§ **Brief**
Among the lines of the records below, copy those that hold the word "Fermi".

☆ ☆ ☆ ☆ ☆

First-principles data

[rev-vdW-DF2] NHNH* → NHN* + H* on Mo(111) (remark: this method missed its lab check): intrinsic activation energy of the surface step, from the adsorbed reactant = 0.65 eV, transition-state energy relative to the gas-phase reactant = -2.38 eV
[optB88-vdW//rev-vdW-DF2] splitting of surface-bound CH2NH2 into surface-bound CH2 and NH2 on the nitrogen-terminated (10-11) face of the epsilon phase of TaN (remark: the same calculation in rev-vdW-DF2 missed its lab check): intrinsic activation energy of the surface step, from the adsorbed reactant = 0.96 eV
[optB88-vdW//rev-vdW-DF2] decomposition of adsorbed Ti(HI)(NH)I to adsorbed Ti(NH)I and adsorbed HI on N/Ti-terminated TiN(100) (remark: the same calculation in rev-vdW-DF2 missed its lab check; the top lies below the separated reactants or products): intrinsic activation energy of the surface step, from the adsorbed reactant = 0.27 eV
[rev-vdW-DF2] NO(a) → N(a) + O(a) dissociation step on the Ni/Si-terminated NiSi(111) facet (remark: this method missed its lab check): intrinsic activation energy of the surface step, from the adsorbed reactant = 0.16 eV
[rev-vdW-DF2] CF4* → CF3* + F* on Ir(211) (remark: this method missed its lab check; the barrier may be too low, as DFT didn't follow the whole path): intrinsic activation energy of the surface step, from the adsorbed reactant = 1.62 eV, transition-state energy relative to the gas-phase reactant = 1.44 eV
[rev-vdW-DF2] decomposition of adsorbed Al(CH3)BrCl to adsorbed AlBrCl and adsorbed CH3 on Al/Sc-terminated Al3Sc(111) (remark: this method missed its lab check): intrinsic activation energy of the surface step, from the adsorbed reactant = 0.89 eV, transition-state energy relative to the gas-phase reactant = -0.97 eV
[RPBE//rev-vdW-DF2] reaction Al(C2H5)(Cp)* → Al(C2H5)* + (Cp)* on Al-terminated RuAl(100) (remark: the barrier may be too low, as DFT didn't follow the whole path): intrinsic activation energy of the surface step, from the adsorbed reactant = 0.85 eV
[optB88-vdW//rev-vdW-DF2] surface decomposition of SiH3Br* to SiH3* + Br* on the Si termination of tetragonal-phase MoSi2(112) (remark: the same calculation in rev-vdW-DF2 missed its lab check): intrinsic activation energy of the surface step, from the adsorbed reactant = 0.30 eV, transition-state energy relative to the gas-phase reactant = -0.16 eV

Computed values

SnSi$_{7}$C$_{8}$ (Cm) | PBEsol (remark: doubtful) | electron effective mass m*: 0.35 m₀
GeBi$_{2}$Te$_{4}$ (R$\bar{3}$m) | LDA | electron effective mass m*: 0.12 m₀
MgInS2I (P2/m) | PBEsol | electron effective mass m*: 0.18 m₀
SnPb$_{2}$Te$_{4}$ (Ama2) | PBE (remark: doubtful) | electron effective mass m*: 0.36 m₀
AlGa$_{2}$P$_{2}$Sb (Imm2) | LDA | electron effective mass m*: 0.17 m₀
Zn$_{3}$Mg$_{4}$O$_{7}$ (R$\bar{3}$m), +1.5% uniaxial strain along [1-100] | r2SCAN | electron effective mass m*: 0.38 m₀
SbSCl (Pnma) | r2SCAN+D3(BJ) | electron effective mass m*: 0.66 m₀
WSe$_{3}$ (P$\bar{4}$2$_{1}$m) | r2SCAN | electron effective mass m*: 2.42 m₀
Ge$_{3}$Si$_{7}$ (Cm), +2% biaxial strain in the (100) plane, other dimensions held | GFN1-xTB (tight binding) (remark: doubtful) | electron effective mass m*: 0.34 m₀
Mo$_{2}$SSe$_{3}$ (P3m1), +1% biaxial strain in the (0001) plane | rSCAN | electron effective mass m*: 0.67 m₀
MoWS$_{2}$Se$_{2}$ (P$\bar{6}$m2), +0.5% uniaxial strain along [1-100] | PBE+D3(BJ) | electron effective mass m*: 0.63 m₀
Al$_{2}$Ga$_{6}$NP$_{7}$ (Pm) | rSCAN | electron effective mass m*: 0.20 m₀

Simulation summary

| Formula | Space group | Case | Method | Fundamental gap from one-shot GW on top of HSE06 including spin–orbit effects [eV] | CBM spin splitting (G0W0+SOC, HSE06 starting point) [eV] | Offset of the lowest unoccupied d level above the conduction band edge from HSE06-based G₀W₀ including spin-orbit coupling [eV] |
|---|---|---|---|---|---|---|
| CuMoF5 | P-1, #2 | start: HSE06 | spin-polarised G₀W₀@HSE06 (with r2SCAN+U's spin-orbit coupling added) | 3.77 | 0.00 | 0.00 |
| Rb2Fe2O3 | Cm, #8 | start: HSE06 | spin-polarised G₀W₀@HSE06 (with r2SCAN+U's spin-orbit coupling added) | 3.45 | 0.00 | 1.14 |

DFT results

germanium phosphide in C2/m, monoclinic by PBE+D3(BJ) → unit-cell parameter a 14.46 Å, b-axis lattice constant 3.683 Å, cell length c 8.980 Å, crystallographic density D<sub>x</sub> 4.352 g/cm³, average nearest-neighbour interatomic distance 2.368 Å, angle between the a and c axes of the conventional cell 97.39 ° [experimental value: a = 15.195, b = 3.634, c = 9.194 Å (single crystal, single-crystal X-ray diffraction, on the paper's own axes); GeP (tetragonal high-pressure phase (distorted NaCl), quenched, I4mm): density 4.9 g/cm³ (X-ray density)]
chromium tantalate(100) slab in Pmn2<sub>1</sub>, orthorhombic, thickness t = 9.1 Å by MACE-MPA-0 (machine-learned potential) → specific surface energy 1.22 J/m²
Ga<sub>3</sub>PAs<sub>2</sub> in P3m1, trigonal, P<sub>As</sub><sup>×</sup> (site 1 of 2), biaxially strained by -0.75% in the (0001) plane ({111} in cubic notation), cell of 24 atoms, elemental reference states by PBE → ΔE<sub>f</sub> -0.18 eV
ordered GaP<sub>0.8</sub>As<sub>0.2</sub>(11-20) slab in R3m, rhombohedral, thickness t = 3.9 Å by PBE → EA 3.67 eV
beta-zinc pyrovanadate in C2/m, monoclinic by PBEsol → calculated VBM–CBM gap 1.89 eV
B11 TiAg(100) slab, thickness t = 5.7 Å by LDA (remark: doubtful) → density of electronic states g(E) within roughly 0.2 eV on either side of the Fermi level 1.110 states/eV per atom
MgSnO2I2 in Pmm2, sheet, 1 layer by PBE+D3 → density of electronic states g(E) within roughly 0.2 eV on either side of the Fermi level 0.403 states/eV per atom
monoclinic indium monoselenide in C2/m, monoclinic, isolated sheet, 3 layers thick by r2SCAN+D3(BJ) → cleaving energy 0.43 J/m²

Calculated properties

r2SCAN+rVV10 run on pristine (-111) facet of m-ZrO2, surface Zr atom (bonded to 6 O, and to Si of the adsorbate; 0.9 Å below the adsorbate-free surface's top heavy atom) beside reacted Si2H6 (split into SiH3 (on O) and SiH3 (on Zr)), adsorbed at a surface density of 0.75 × 10¹⁴ per cm² (remark: other products may be lower) finished: shortest Zr–O bond = 2.12 Å, longest Zr–O bond = 2.30 Å, d(Zr–Si_ads) = 2.85 Å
Simulation summary

According to PBEsol, Mn3Si (manganese silicide) (Pm-3m) (in the Ni3Si lattice) has a bulk modulus of 311 GPa.
According to PET-OMat-S (machine-learned potential), HfCoIr2Si4 (hafnium cobalt iridium silicide) (Pm) has a shear modulus (Hill average) of 69.27 GPa, a Young's modulus (Hill average) of 177.5 GPa, a Poisson's ratio (Hill average) of 0.281, a longitudinal speed of sound in a polycrystal of 4.672 km/s, a transverse speed of sound in a polycrystal of 2.578 km/s and an elastic Debye temperature of 349.8 K.
At the PBE level, intermetallic W2IrAg (Pmm2) (at 12 gigapascals) shows a volume of 15.0 Å³ per atom.
At the LDA level, LiCaP (lithium calcium phosphide) (P-62m) shows a volume of 18.3 Å³ per atom.
At the PBE+D4 level, γ-Si3N4 (Fd-3m) shows a computed band gap of 3.31 eV. In the lab, Si3N4 (Fd-3m) shows a band gap of 5.05 eV (γ, spinel, direct).
At the optB88-vdW level, NaFeAs (sodium iron arsenide) (P4/nmm) ((001)-plane biaxial strain: -1.2%) shows a density of states within about 0.2 eV of the Fermi level of 0.562 states/eV per atom, an energy relative to the unstrained cell of 1.484 meV/atom and a mean in-plane stress, positive in tension of -1.601 GPa.
According to PET-OMat-S (machine-learned potential), HfW2Ti5C8 (hafnium tungsten titanium carbide) (C2/m) ([010], [001] shear strain component = +2.25%) has an energy relative to the unstrained cell of 3.117 meV/atom and a shear stress of 4.191 GPa.
At the HSEsol level, ReMoO6 (rhenium molybdenum oxide) (P4/mbm) shows a computed band gap of 0.00 eV.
Calculated properties

Calculations on Cs4P2Zn [R-3m, no. 166] with mBJ yield an average electron effective mass of 0.40 m₀. Calculations on Ca6Se8Zr [Fm-3m, no. 225] (-1.5% biaxial strain in the (001) plane) with PET-MAD-S 1.6 (machine-learned potential) yield a V/N of 27 Å3/atom. With r2SCAN+D3(BJ), we obtain for cesium nitrate [Pmmn, no. 59] (remark: without LO-TO splitting) a maximum zone-center phonon frequency (no LO-TO splitting) of 1412 1/cm. Calculations on Al3As2GaP2 [P3m1, no. 156] with LAK yield a calculated minimum direct band gap of 2.270 eV. With DFT (LDA), we obtain for AlInSSe2 [Cc, no. 9] a formation energy from the elements of -0.7 eV atom⁻¹. Calculations on TiNbWAl [P4mm] with HISS+SOC yield a B_0 of 184 GPa. With SevenNet-l3i5 (machine-learned potential), we obtain for C2GeTi4Zn [P-6m2, no. 187] a formation energy from the elements of -0.8 eV atom⁻¹. Calculations on CrHf6In3Nb2 [Cmmm, no. 65] with MACE-MPA-0 (machine-learned potential) yield a V/N of 20 Å3/atom. Calculations on barium gadolinium tantalate [Fm-3m, no. 225] with DFT-HSE06 yield a largest on-site spin moment of 6.909 μB. With DFT-r2SCAN, we obtain for Pd2Ta5 [I4/mmm, no. 139] (+0.8% biaxial strain in the (001) plane) an out-of-plane strain ε_⊥ for the (001) orientation of -0.951 %. With DFT-r2SCAN, we obtain for Cu2NiSc3 [P4/mmm, no. 123] a ρ_ph(300 K) in the ab plane of 18.23 μΩ·cm, a phonon-limited electrical resistivity ρ_c at 300 K of 30.95 μΩ·cm, an electron-phonon interaction constant lambda of 0.441 and an electron mean free path (EMFP) at 300 K of 4.563 nm. Calculations on Ga3B4Sb7 [R3m] with DFT-PBEsol yield a C33 of 168.9 GPa, a C44 of 38.26 GPa, a Hill-averaged Poisson ratio of 0.250, a H_V (empirical estimate) of 6.531 GPa, a polycrystalline longitudinal sound velocity of 4.674 km/s and a transverse sound velocity v_t of the polycrystalline aggregate of 2.699 km/s.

☆ ☆ ☆ ☆ ☆

§ **Worked solution**
B11 TiAg(100) slab, thickness t = 5.7 Å by LDA (remark: doubtful) → density of electronic states g(E) within roughly 0.2 eV on either side of the Fermi level 1.110 states/eV per atom
MgSnO2I2 in Pmm2, sheet, 1 layer by PBE+D3 → density of electronic states g(E) within roughly 0.2 eV on either side of the Fermi level 0.403 states/eV per atom
At the optB88-vdW level, NaFeAs (sodium iron arsenide) (P4/nmm) ((001)-plane biaxial strain: -1.2%) shows a density of states within about 0.2 eV of the Fermi level of 0.562 states/eV per atom, an energy relative to the unstrained cell of 1.484 meV/atom and a mean in-plane stress, positive in tension of -1.601 GPa.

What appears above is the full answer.